Estimate: £12,000 - £15,000

Nelson (Horatio, Lord), autographed letter signed ‘Horatio Nelson’, to his uncle, William Suckling, dated aboard H.M.S. ‘Agamemnon off Bastia March 18th 1794’, in which he vents his frustration at the Army’s reluctance to pursue active operations against one of Corsica’s main fortresses at Bastia

Among other observations:

‘We are still blocking up Bastia the attack of which has been given up in a most extraordinary manner. What might if it had not been deem’d a most impertinent observation, Viz that Bastia from a place I had found on much closer examination than our General Dundas, could be attack’d to great advantage. I wrote to Lord Hood requesting an Engineer & Artillery Officer might be sent to examine, to day I have been with them and their report is most favourable for an Attack ... I have so close block’d up the place that one pound of Coarse bread sells for 3 Livres. If the Army will not take it We must by some way or other. General Dundas has quitted the Command differing in opinion with Lord Hood ... ’

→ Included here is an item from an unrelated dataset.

Simulation summary

PBEsol predicts that a (101) film of WSi2 (about 9 Å thick, with Ge for the outermost Si) has a mean distance to the nearest neighbour of 2.570 Å, a height between the outermost atoms of 7.992 Å and a distance from a replaced site to the nearest atom of the rest of the film of 2.628 Å. PBE+D3(BJ) predicts that a 2D sheet of HfSTe (C2/m, No. 12) (1L nanosheet) has a mean distance to the nearest neighbour of 2.654 Å, a height between the outermost atoms of 3.836 Å, a lattice constant a of 3.695 Å and a lattice constant b of 6.497 Å. PBEsol gives a (111)-cut slab of LiAl3 (~12 Å thick, outermost Al replaced by In) a mean distance to the nearest neighbour of 2.814 Å, a height between the outermost atoms of 9.785 Å and a distance from a replaced site to the nearest atom of the rest of the film of 2.835 Å. rev-vdW-DF2 predicts that a 2D sheet of rhombohedral GeSe (1L nanosheet) has a mean distance to the nearest neighbour of 2.556 Å, a height between the outermost atoms of 1.455 Å and a lattice constant a of 3.640 Å. PBE predicts that the L10 FePd (110) surface (9.6 Å thick layer) has a mean distance to the nearest neighbour of 2.615 Å, a distance between the film's outermost nuclei of 7.724 Å and a shortest distance between two atoms of 2.568 Å. PBE predicts that the Co2NiSi6 (101) surface (I4/mmm, No. 139) (7.4 Å thick layer) has a mean distance to the nearest neighbour of 2.305 Å, a distance between the film's outermost nuclei of 6.577 Å and a shortest distance between two atoms of 2.273 Å. PBEsol gives the InI (010) surface (Cmcm, No. 63) (18.7 Å thick layer) a mean distance to the nearest neighbour of 3.197 Å, a distance between the film's outermost nuclei of 16.11 Å and a shortest distance between two atoms of 3.168 Å. PBEsol gives the hcp Rh (10-11) surface (6.2 Å thick layer) a mean distance to the nearest neighbour of 2.620 Å, a distance between the film's outermost nuclei of 4.303 Å and a shortest distance between two atoms of 2.613 Å. PBE gives the PbSnSSe (11-20) surface (R3m, No. 160) (8.5 Å thick layer) a mean distance to the nearest neighbour of 2.720 Å, a distance between the film's outermost nuclei of 6.637 Å and a shortest distance between two atoms of 2.640 Å. r2SCAN predicts that the (100) surface of RuAl2 (I4/mmm) (9.4 Å film) has a mean distance to the nearest neighbour of 2.548 Å, a distance between the film's outermost nuclei of 7.736 Å and a shortest distance between two atoms of 2.473 Å. PBEsol gives the cubic SrF2 (110) surface (Fm-3m, No. 225) (6.1 Å thick layer) a mean distance to the nearest neighbour of 2.429 Å, a distance between the film's outermost nuclei of 4.001 Å and a shortest distance between two atoms of 2.394 Å. PBE gives the (100) surface of SnSiO4 (Pmn21) (4.5 Å film) (remark: doubtful: the cell's symmetry or starting geometry may have kept it from a lower structure) a mean distance to the nearest neighbour of 1.743 Å, a distance between the film's outermost nuclei of 4.718 Å and a shortest distance between two atoms of 1.549 Å.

2 pages, 4to, integral autograph address leaf, browned where exposed, professional restorations £12,000-15,000


Provenance: Bonhams, 5 July 2005 (Lot 24).

A letter revealing the ambitious nature of the young Captain Nelson, written with his right hand - which he lost three years later - and accordingly rare. It appears in The Letters and Despatches of Lord Nelson (Sir Nicholas Harris Nicolas, 1844).

The Army, under General Dundas, was reluctant to mount assaults on either of Corsica’s main fortresses at Bastia and Calvi. Unable to resolve the position between Hood and himself, Dundas quit on grounds of ill-health.

Nelson then persuaded Hood to authorise an attempt upon Bastia and, after a bombardment and siege beginning in April, the French garrison surrendered on 23 May:

‘Bastia was to mark a new phase in Nelson’s experience: working hand in glove with a flag officer who was not powerfully decided and tenacious in pursuing his objectives but had a similar active disposition. Moreover Hood was inclined to take the younger man into his confidence, which for Nelson was a heady and inspiring experience ... Fortunate are the ambitious and capable if they work for men from whom they can learn and who provide an example to emulate’ (Edgar Vincent’s Nelson: Love and Fame, refers).

In July Nelson bombarded the French garrison at Calvi, whose fortress was in an even stronger position than that at Bastia. On 12 July he was hit in the face by a shower of earth and shattered rocks as a shell exploded on the sand-bagged ramparts - a blow to his right eye ruptured a blood vessel and probably damaged the optic nerve. Surprisingly there was no structural damage to the eyeball, which appeared normal, except for some enlargement of the pupil. Nonetheless as the days passed he realised that with his right eye he could see nothing clearly and only distinguish light from dark: for all intents and purposes the sight was gone.

Calvi surrendered on 10 August 1794.